Using the article on the ACA and insurance, answer these questions.
1. What type of insurance is the reader asked to think in terms of?
2. What are insured people willing to buy with a certain amount of money?
3. What typically cannot be bought in a particular region when a hurricane is forecast there?

PROVIDED TEXT
###
A reasonable analysis of the ACA illustrates that one of the major issues is that it entails is a functional redistribution of wealth, except that in this case, it does not exclusively seek contributions from the wealthy.

In order to best understand my point, I ask the reader to think in terms of homeowner’s or other property and casualty insurance.

One of the fundamental principles of insurance is that it redistributes risk, which from the point of view of the insurer, necessitates getting a large enough pool comprised primarily of low risk participants, so that the premiums it receives will be enough to pay for the risk it undertakes and its operational expenses, while allowing for a profit.

From the insured’s point of view, they recognize that there is a certain level of risk — fire, storm, theft etc., for which they are not willing or able to undertake the risk of loss, and accordingly are willing to pay a certain amount of money (“wealth”) to buy peace of mind and security. What they are really doing though, is redistributing their wealth. If they ever have a large claim, they will receive money (“wealth”) that was contributed by other people, whereas, if they never have a claim they will contribute their wealth to other people who are victims of fire, theft etc. In the final analysis, they are either a net payer or a net receiver.

Insurers are very careful to make sure that the pool of insureds, are not subject to “adverse selection,” which means that a disproportionate number of people who are especially risky, or know they will have claims, seek insurance. For example, if there is a forecast for a hurricane in a particular region, one typically cannot buy homeowner’s insurance. The insurance company does not want the responsibility of payment for those people who seek insurance when the risks are especially high.
###
RECORDED DATA
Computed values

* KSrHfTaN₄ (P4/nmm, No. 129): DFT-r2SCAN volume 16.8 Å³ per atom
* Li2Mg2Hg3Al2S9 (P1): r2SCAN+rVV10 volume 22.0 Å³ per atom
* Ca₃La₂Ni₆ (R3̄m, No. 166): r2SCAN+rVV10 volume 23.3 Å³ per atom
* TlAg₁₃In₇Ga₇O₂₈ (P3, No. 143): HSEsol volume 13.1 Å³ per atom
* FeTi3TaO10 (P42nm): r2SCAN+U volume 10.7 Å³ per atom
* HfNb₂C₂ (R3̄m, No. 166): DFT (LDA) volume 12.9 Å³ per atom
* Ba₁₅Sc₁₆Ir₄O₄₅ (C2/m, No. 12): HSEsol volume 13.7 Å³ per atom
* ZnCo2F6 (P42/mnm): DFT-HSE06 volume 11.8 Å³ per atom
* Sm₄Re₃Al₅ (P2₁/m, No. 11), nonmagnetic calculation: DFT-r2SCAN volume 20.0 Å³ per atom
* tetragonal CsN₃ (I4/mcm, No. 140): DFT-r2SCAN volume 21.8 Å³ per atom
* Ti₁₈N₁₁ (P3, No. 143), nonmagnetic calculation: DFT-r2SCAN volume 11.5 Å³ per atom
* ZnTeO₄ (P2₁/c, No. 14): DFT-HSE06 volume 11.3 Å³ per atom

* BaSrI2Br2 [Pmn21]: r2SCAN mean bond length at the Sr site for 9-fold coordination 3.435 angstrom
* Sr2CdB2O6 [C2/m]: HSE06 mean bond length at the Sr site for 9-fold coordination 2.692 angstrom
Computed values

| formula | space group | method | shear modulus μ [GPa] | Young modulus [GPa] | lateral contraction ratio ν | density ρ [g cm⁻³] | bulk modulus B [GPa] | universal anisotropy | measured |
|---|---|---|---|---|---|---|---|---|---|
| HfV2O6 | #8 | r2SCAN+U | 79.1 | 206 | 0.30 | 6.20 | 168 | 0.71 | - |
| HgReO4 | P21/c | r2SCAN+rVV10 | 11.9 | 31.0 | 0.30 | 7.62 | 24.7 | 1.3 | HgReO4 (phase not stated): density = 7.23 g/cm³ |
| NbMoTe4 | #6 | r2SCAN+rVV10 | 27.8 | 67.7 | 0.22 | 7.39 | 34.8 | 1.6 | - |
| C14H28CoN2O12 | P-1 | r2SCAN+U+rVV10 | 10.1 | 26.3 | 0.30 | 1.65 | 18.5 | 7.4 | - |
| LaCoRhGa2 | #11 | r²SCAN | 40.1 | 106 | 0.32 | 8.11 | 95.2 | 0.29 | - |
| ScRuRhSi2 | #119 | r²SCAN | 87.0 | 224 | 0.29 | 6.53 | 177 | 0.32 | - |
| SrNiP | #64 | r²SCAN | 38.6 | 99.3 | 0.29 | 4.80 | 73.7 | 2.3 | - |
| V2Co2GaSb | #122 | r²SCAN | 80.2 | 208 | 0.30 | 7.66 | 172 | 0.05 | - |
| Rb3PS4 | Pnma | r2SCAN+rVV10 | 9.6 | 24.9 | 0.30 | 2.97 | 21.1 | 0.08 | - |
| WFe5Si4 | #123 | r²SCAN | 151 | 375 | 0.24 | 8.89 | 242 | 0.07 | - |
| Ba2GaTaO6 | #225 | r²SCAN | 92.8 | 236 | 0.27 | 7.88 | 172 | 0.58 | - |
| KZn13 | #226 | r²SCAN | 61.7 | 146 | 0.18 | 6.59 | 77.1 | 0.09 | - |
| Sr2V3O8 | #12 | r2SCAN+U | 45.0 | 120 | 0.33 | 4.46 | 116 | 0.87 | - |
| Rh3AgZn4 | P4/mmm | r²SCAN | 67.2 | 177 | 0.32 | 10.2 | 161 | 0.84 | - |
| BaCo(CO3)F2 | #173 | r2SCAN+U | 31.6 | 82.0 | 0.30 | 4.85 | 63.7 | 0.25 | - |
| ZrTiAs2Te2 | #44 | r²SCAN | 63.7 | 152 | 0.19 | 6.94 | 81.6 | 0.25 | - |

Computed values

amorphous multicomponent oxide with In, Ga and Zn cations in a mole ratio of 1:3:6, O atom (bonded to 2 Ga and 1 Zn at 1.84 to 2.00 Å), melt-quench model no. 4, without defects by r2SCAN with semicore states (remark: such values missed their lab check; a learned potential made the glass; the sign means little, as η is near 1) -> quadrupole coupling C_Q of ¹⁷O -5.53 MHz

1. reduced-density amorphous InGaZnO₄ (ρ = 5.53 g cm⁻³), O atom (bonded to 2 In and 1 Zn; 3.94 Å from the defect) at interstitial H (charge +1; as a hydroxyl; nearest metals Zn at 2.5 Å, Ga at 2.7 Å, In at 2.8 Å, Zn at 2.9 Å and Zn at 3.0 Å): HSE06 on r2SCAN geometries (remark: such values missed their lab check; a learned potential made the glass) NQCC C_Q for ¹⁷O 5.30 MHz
###
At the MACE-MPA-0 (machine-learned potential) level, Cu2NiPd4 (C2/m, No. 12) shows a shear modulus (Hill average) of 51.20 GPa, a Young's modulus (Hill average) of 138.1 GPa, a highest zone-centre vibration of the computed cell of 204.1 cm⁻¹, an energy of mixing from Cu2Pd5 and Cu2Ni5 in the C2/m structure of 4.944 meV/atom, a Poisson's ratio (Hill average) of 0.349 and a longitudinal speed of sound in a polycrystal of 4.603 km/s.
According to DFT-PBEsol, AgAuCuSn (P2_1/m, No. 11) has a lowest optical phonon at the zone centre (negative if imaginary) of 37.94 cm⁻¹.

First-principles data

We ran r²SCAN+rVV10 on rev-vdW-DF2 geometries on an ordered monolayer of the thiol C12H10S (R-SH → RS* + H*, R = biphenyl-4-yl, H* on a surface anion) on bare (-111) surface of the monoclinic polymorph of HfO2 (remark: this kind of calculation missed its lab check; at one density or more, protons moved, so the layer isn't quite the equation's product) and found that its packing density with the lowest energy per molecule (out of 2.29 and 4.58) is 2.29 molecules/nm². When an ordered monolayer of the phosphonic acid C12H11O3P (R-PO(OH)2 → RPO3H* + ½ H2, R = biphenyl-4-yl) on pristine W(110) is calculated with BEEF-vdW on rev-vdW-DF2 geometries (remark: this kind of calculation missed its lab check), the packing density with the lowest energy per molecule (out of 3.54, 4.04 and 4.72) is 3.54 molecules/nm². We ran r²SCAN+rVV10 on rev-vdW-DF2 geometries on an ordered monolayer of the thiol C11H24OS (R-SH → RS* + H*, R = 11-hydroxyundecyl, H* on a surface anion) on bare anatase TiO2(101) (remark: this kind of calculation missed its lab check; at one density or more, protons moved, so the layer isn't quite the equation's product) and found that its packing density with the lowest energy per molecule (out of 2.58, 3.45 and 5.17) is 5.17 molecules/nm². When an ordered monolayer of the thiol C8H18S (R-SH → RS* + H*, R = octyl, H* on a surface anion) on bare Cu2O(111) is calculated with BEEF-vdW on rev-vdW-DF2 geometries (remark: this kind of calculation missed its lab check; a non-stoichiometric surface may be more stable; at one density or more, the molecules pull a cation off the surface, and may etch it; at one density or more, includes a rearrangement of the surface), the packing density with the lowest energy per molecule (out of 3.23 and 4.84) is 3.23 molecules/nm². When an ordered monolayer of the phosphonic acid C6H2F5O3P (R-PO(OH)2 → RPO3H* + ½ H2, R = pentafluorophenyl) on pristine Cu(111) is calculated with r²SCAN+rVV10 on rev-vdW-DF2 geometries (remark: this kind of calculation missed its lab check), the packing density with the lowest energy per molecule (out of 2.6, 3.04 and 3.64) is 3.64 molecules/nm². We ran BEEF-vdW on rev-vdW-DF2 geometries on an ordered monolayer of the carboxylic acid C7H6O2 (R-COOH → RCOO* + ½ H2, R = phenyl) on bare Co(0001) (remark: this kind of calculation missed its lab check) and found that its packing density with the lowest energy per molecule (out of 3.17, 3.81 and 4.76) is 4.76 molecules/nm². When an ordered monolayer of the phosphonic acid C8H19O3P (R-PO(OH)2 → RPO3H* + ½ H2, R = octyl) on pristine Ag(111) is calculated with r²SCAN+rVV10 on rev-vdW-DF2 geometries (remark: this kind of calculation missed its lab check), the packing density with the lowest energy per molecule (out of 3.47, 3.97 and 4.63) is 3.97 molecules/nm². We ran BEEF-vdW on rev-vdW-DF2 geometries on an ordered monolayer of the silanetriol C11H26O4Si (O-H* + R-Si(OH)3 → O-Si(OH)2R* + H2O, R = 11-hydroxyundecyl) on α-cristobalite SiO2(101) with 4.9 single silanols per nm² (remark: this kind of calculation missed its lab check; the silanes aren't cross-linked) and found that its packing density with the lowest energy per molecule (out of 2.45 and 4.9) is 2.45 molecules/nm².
###
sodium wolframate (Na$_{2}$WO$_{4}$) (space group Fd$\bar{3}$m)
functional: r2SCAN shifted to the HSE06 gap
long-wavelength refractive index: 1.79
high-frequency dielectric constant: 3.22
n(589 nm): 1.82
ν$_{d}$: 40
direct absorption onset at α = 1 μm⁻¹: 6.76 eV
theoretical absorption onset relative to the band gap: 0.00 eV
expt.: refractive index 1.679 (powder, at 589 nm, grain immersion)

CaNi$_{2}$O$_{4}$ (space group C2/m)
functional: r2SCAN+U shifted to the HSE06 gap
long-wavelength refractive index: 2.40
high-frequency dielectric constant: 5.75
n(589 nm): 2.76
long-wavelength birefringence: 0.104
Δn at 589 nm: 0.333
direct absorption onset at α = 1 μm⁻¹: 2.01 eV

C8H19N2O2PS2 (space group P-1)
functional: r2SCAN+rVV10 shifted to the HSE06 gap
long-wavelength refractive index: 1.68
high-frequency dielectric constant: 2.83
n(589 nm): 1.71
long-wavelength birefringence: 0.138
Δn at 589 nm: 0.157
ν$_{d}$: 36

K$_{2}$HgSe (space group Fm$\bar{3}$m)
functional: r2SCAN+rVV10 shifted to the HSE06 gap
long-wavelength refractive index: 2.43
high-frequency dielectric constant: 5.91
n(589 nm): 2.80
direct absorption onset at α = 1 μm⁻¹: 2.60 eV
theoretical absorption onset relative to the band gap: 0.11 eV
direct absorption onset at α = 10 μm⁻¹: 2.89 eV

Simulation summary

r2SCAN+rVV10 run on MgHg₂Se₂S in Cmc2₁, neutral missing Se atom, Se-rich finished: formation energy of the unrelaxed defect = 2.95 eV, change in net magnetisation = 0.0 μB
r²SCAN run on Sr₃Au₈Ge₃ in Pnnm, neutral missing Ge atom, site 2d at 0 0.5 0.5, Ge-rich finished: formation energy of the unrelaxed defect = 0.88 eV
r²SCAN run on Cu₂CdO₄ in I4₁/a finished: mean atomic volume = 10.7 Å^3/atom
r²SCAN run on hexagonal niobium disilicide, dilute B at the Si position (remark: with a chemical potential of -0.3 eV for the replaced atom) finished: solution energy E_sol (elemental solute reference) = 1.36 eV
###
RESULT BELOW
1. Homeowner's or other property and casualty insurance.
2. Peace of mind and security.
3. Homeowner's insurance.